Emily Barker - The Toerag Sessions - For Folk's Sake
Once, every two or three years, an artist comes along so fully formed and talented that they fast become one of your favourite musicians, and when Emily Barker, supported by the very talented multi-instrumentalists of the Red Clay Halo, released their debut record Despite the Snow in 2009, this writer quickly fell under her spell. Now, six years and three records later, Emily Barker is releasing what can be touted as a ‘greatest-hits’, of sorts.
The Toerag Sessions LP sees Barker, alone, recording and reinterpreting some of her favourite tracks from her career thus far. The record is so called because that is where Barker recorded this album, following in the footsteps of Jack White, who recorded at the same studio with the White Stripes back in 2003. The mention of White is not just for show; Barker, much like White practices with his Third Man Records label, recorded these 12 tracks live, straight onto tape, with no digital interference. The result is something raw, something beautiful, and something so instantly timeless.
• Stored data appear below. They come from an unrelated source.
polar orthorhombic (Pca21) Hf0.5Zr0.5O2 with V on 12.5% of the cation sites and N on 6.25% of the anion sites (zero stress, single Hf14Zr14V4O60N4 SQS, lowest-energy unconstrained switching path found, 32 f.u. reversed) was studied in r2SCAN+rVV10 (remark: not checked against measurements), where its switching barrier Eb equals 49.6 meV per formula unit.
Within r2SCAN-D4//ωB97X-D3(BJ), the gas-phase reaction Hf(CH3O)(MeCp)2(CH3) + cyclo[NHSiH2NHSiH2] → Hf(NHSiH2NHSiH2OCH3)(MeCp)2(CH3) (second reactant: a molecular model of a silazane ring of two Si; surface modeled: silicon nitride) (remark: not checked against measurements; a structure keeps a stray imaginary mode) is found to have an enthalpy of the singlet transition state for step 2 of 2 relative to the separated reactants at 298 K of -58.8 kJ mol⁻¹.
A C atom (bonded to H and 2 C, and to 2 W of the surface; one of 2 alike) of intact adsorbed pyrrole on bare W(110) surface (θ = 0.88 nm⁻²) was studied in r2SCAN+rVV10, where its C-H bond distance equals 1.08 Å, its length of the shortest carbon–carbon bond equals 1.48 Å, its d_max(C–C) equals 1.49 Å, its shortest adsorbate–surface C–W distance equals 2.38 Å, its max. C-W bond length (adsorbate-substrate) equals 2.45 Å and its height relative to the topmost heavy atom of the surface before adsorption equals 2.1 Å.
CoSi2 (Fm-3m) (fluorite-type structure, under a constant hydrostatic pressure of 8 GPa, in shear on (001) along [110], other stresses relaxed, stress and strain counted from the hydrostatic state) was studied in RPBE (remark: the structure may change to another form before the highest stress; past the first instability in r2SCAN), where its shear stress based on instantaneous area at a shear strain γ of 14.9% equals 9.46 GPa, its shear stress based on instantaneous area at a shear strain γ of 15.8% equals 9.78 GPa, its shear stress based on instantaneous area at a shear strain γ of 17.5% equals 11.3 GPa, its shear stress based on instantaneous area at a shear strain γ of 21% equals 15.1 GPa, its shear stress based on instantaneous area at a shear strain γ of 24.5% equals 18.7 GPa and its shear stress based on instantaneous area at a shear strain γ of 28% equals 22.0 GPa.
Within ωB97M-V//ωB97X-D3(BJ), gaseous RuBr2(CO)4⁺ (cation of: dibromotetracarbonylruthenium) is found to have a spin multiplicity of the ground state of 2.
Within r2SCAN-D4//ωB97X-D3(BJ), gaseous PtCp(OH) (name: (cyclopentadienyl)(hydroxo)platinum) (remark: not checked against measurements) is found to have an ionization energy without geometry relaxation of 7.87 eV, an AIE of 7.23 eV, an EA_v of 0.90 eV, an adiabatic electron affinity including structural rearrangement of the anion of 1.66 eV and a vertical detachment energy of the rearranged anion of 2.18 eV.
The Al(Si)–In(Si) center in diamond cubic Si (Fd-3m) (charge -1, spin 1/2, about C3v symmetry, nucleus: Si with 4 Si at 2.35 to 2.36 Å, 3.68 Å from the atom with the most spin, mean of 3 alike) was studied in HSE06, where its net unpaired spin inside the atomic Voronoi polyhedron equals 0.027 electrons, its s-orbital spin population in the atom's PAW sphere equals 0.002 electrons, its p-projected spin magnetization within the atom's PAW sphere equals 0.010 electrons and its atomic d spin population ρd (PAW sphere) equals 0.001 electrons.
Ru in place of one Ti atom 1.8 Å below the Si-terminated C54-TiSi2(111) surface (axes a < b < c) was studied in rev-vdW-DF2 (remark: the clean surface is partly reconstructed), where its vertical position of Ru above the clean surface's outermost atoms equals -2.13 Å, its displacement Δr of Ru from its nominal lattice site equals 0.37 Å, its Ru–Si nearest-neighbour distance equals 2.43 Å, its QTAIM charge of Ru equals -0.74 e and its greatest distance moved by a host atom equals 0.24 Å.
L12 LiAl3 was studied in r²SCAN (remark: not checked against measurements), where its Fermi surface area (both spin channels included) equals 37.4 Å⁻², its average carrier speed at the Fermi level equals 13.0 ×10⁵ m/s and its density of states at the Fermi level equals 0.299 states/(eV atom).
Within HSE06 (partly with r2SCAN force constants) + T-matrix and Boltzmann transport, the point defect H(N) in c-BN (q = -2, H relaxed into a vacancy–H_i-like complex, phonon–electron scattering omitted, n_def = 1 × 10^20 cm^-3) (remark: the same calculation in r2SCAN missed its lab check on dopants that give free carriers; the defect's scattering is probably a little low; from a small supercell, whose images affect the defect strongly) is found to have a mean phonon-defect scattering rate τ⁻¹ at a frequency of 3 THz of 0.49 ns⁻¹, a mean phonon-defect scattering rate τ⁻¹ at a frequency of 4 THz of 1.6 ns⁻¹, a mean phonon-defect scattering rate τ⁻¹ at a frequency of 6 THz of 9.2 ns⁻¹, a mean phonon-defect scattering rate τ⁻¹ at a frequency of 8 THz of 33 ns⁻¹, a mean phonon-defect scattering rate τ⁻¹ at a frequency of 12 THz of 150 ns⁻¹ and a mean phonon-defect scattering rate τ⁻¹ at a frequency of 16 THz of 160 ns⁻¹.
Within rev-vdW-DF2//r2SCAN+rVV10, atomic Cl adsorbed on dried amorphous SiO2, with strained, exposed Si and 1.4 free OH per nm² (coverage 0.69 per nm²) (remark: the same calculation in r2SCAN+rVV10 missed its lab check; one small patch, and a learned potential made the glass; the surface is metastable, as it has a lower form) is found to have an Ead (negative values indicate attraction to the surface) of -1.16 eV and an E(adsorbate/surface) − E(surface) − ½E(Cl2) of 0.26 eV.
The reaction O-H* + Hf(NMe2)4 → O-Hf(NMe2)3* + HNMe2 (first ligand exchange) on β-Si3N4(0001), surface coverage 6.0 OH nm⁻² and 6.0 NH nm⁻² (cell cross-section 1.50 nm² parallel to the surface) was studied in rev-vdW-DF2//r2SCAN+rVV10 (remark: r2SCAN+rVV10 missed its lab check on barriers; no saddle was found; the barrier from the intact adsorbed state is unknown), where its effective energy barrier including the desorption step (largest climb from any state to any later state) equals 0.31 eV.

It is immediately obvious that this record is Barker’s homage to her love of Americana. Her songs tell tales and paint vivid pictures, much like country records do, and the attention to detail for this passion can be traced through the songs and even the record cover itself, which sees a newly quiffed Barker staring into the middle distance, acoustic in hand, as if ready to begin recording. The best example of this story-telling can be found on ‘Lord I Want an Exit’, taken from one of Barker’s first bands, the low-country, and detailing the sorrow and sadness of a man left behind by his partner’s death; “Is there an Angel down the hallway/to take me to her side/I want death’s dark veil to cover me tonight”. Barker doesn’t do false sentimentality; her voice cracks with the emotion and depth of the lyrics. It is almost as if she is singing direct to the listener, and for a musician, there are not many greater compliments that can be given.
The up-tempo toe-tapping, harmonica playing, hoe-down aping ‘Blackbird’ follows, and is further testament to Barker’s ability in musical diversity, and what was once a favourite of the Red Clay Halo has been given new life with a new arrangement. It really is testament to Barker that she has the confidence and the skills to reinterpret and re-imagine tracks from her career. Not only is this record a chance to become acquainted with the stellar work of Emily Barker, for old fans, it serves as just another reminder of her talent. A masterpiece, by an artist at the very top of her game.